By MOE MYINT 15 June
2017
YANGON – The Arakan
National Party (ANP) led 300 people, including Buddhist monks and local
Arakanese, in a protest outside the UN offices in Maungdaw Township, Rakhine
State on Wednesday, urging the agency to protect the Buddhist minority Chakma
in Bangladesh.
Police Maj Kyaw Mya
Win confirmed that the demonstration was granted permission by the authorities
to proceed and that the rally participants went to the office of the United
Nations High Commissioner for Refugees (UNHCR), located on the outskirts of
Maungdaw Township, which shares a border with Bangladesh.
The
demonstrators held signs written in English, stating: “We want justice! Where
is the UN? Where is the human right? What is UN doing?”
The Chakma are
locally known in Myanmar as ethnic Thet, a Rakhine sub-ethnicity also
recognized as an indigenous tribe in Bangladesh.
Police Maj Kyaw Mya
Win told The Irrawaddy on Thursday that hundreds of Chakma homes in Rangamati
Langadu in the Chittagong hill tracts were set on fire on June 2 by a mob made
up of members of the Bengali majority. One 75-year-old woman was killed, 300
houses destroyed, and hundreds of people from three villages were displaced.
The arson followed
the June 1 murder of Bengali motorcycle taxi driver Nurul Islam Noyon, who was
also reportedly an activist, according to the Dhaka Tribune. Rumors immediately
circulated that Chakma men were responsible for Noyon’s death, erupting in the
burning of the homes of ethnic Chakma in the area.

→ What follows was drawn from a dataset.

Relaxed structures from a DFT study of interstitial C at the metastable form of the coincidence interface of RuAl(110) with O-terminated α-quartz SiO2(0001)

They can include metastable forms and reference structures, such as a clean host or a free molecule. Learned potentials proposed many of the starting structures, and made any amorphous part.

Locals described the mob
violence as “communal,” but noted that it had appeared law enforcement did
little to halt it.
Buddhist Arakanese
from Maungdaw now say that the Bangladesh-based branch of the UNHCR should
encourage authorities to prevent further violence against the Chakma, and
protect them within existing legal frameworks.
Last week, Myanmar’s
Union Solidarity and Development Party and 16 Rakhine civil society
organizations released a joint statement demanding that the UN provide
mediation to prevent attacks on the Chakma in Bangladesh, and to urge
authorities to take action against the perpetrators.
In response to the
conflict, the Bangladeshi police have prohibited large gatherings in the region
and have arrested seven individuals in connection with the acts of arson; 400
have been reportedly charged, and a three-member team has been formed to probe
the incident.
Atul P. Chakma, a
resident from Arunacha town, near Rangamati, told The Irrawaddy that several
Chakma civil society organizations will continue to protest against the
authorities, demanding that they take action against the attackers.